MO4.R1.1

Bipartite entanglement of noisy stabilizer states through the lens of stabilizer codes

Kenneth Goodenough, UMass Amherst, United States; Aqil Sajjad, University of Arizona, United States; Eneet Kaur, Cisco Quantum Lab, United States; Saikat Guha, University of Arizona, United States; Don Towsley, UMass Amherst, United States

Session:
Quantum Information 2

Track:
6: Quantum Information and Coding Theory

Location:
Ballroom II & III

Presentation Time:
Mon, 8 Jul, 16:25 - 16:45

Session Chair:
Christoph Hirche, University of Hannover
Abstract
Stabilizer states are a prime resource for a number of applications in quantum information science, such as secret-sharing and measurement-based quantum computation.
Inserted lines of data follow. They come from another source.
compound; symmetry; system; functional; remark; result
wurtzite CdS; P6₃mc, no. 186; Cl_S, at the allowed chemical potentials that minimize its formation energy; r2SCAN+rVV10 with HSE06 band edges; further charges may be stable; formation energy with Fermi level in mid gap -0.17 eV
α-P₃N₅; C2/c, no. 15; N_P + P_N antisite pair, charge: 0; r2SCAN; ends as another defect, in which an exchanged atom lies far from the site that it was given; energy to exchange two nearby atoms 7.48 eV
wurtzite BeO; -; Beᵢ, at the allowed chemical potentials that minimize its formation energy; r2SCAN with HSE06 band edges; further charges may be stable; formation energy with Fermi level in mid gap 4.67 eV
PbₓIr₁₋ₓO₂ (x = 0.25); P4₂/mnm, no. 136; statistically disordered mixed crystal; r2SCAN; -; "mean nearest neighbour distances (Pb–O) 2.16 Å; mean nearest neighbour distances (Ir–O) 1.99 Å"
zinc-blende InP; F-43m; In on P's site; r2SCAN+rVV10 with HSE06 band edges; -; emission width at 300 K (electron capture at charge +1) 0.28 eV
orthorhombic MnFeCo₆; Amm2, no. 38; (1 0 0) slab, FeCo₃-terminated, with MnCo₃ beneath and, on the other side, MnCo₃-terminated, with FeCo₃ beneath; r2SCAN; -; "mean surface energy 2.44 J/m²; mean tensile surface stress averaged over directions 2.0 N/m"
orthorhombic Ti₃SiC; Cmcm, no. 63; (1 3 0) slab, Si-terminated, with Ti beneath; r2SCAN; -; surface energy 2.04 J/m2
orthorhombic Ba₂Al₆O₁₁; Pnnm, no. 58; (0 1 0) slab, terminated by 2 Al, with O beneath, from the bulk band edges; r2SCAN; -; electron affinity 1.75 eV
cubic Be₂C; Fm3̄m, no. 225; Al_Be, at the allowed chemical potentials that minimize its formation energy; r2SCAN with HSE06 band edges; -; formation energy with Fermi level in mid gap 1.58 eV
tetragonal Be₅Te₃Se₂; I4̄m2, no. 119; F_Te, 4f position, fractional coordinates 0, 0.5, 0.64; r2SCAN with HSE06 band edges; -; "zero phonon line (hole capture at charge 0) 1.78 eV; relaxation energy (hole capture at charge 0) 0.64 eV; mean phonon energy (hole capture at charge 0) 40 meV; lower bound on the Huang Rhys factor (hole capture at charge 0) 16.2; classical barrier to nonradiative capture (hole capture at charge 0) 0.51 eV; emission peak if radiative (hole capture at charge 0) 1.14 eV"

This motivates us to study the entanglement of noisy stabilizer states across a bipartition. We show that the spectra of the corresponding reduced states can be expressed in terms of properties of an associated stabilizer code. In particular, this allows us to show that the coherent information is related to the so-called syndrome entropy of the underlying code. We use this viewpoint to find stabilizer states that are resilient against noise, allowing for more robust entanglement distribution in near-term quantum networks. We specialize our results to the case of graph states, where the found connections with stabilizer codes reduces back to classical linear codes for dephasing noise. On our way we provide an alternative proof of the fact that every qubit stabilizer code is equivalent up to single-qubit Clifford gates to a graph code.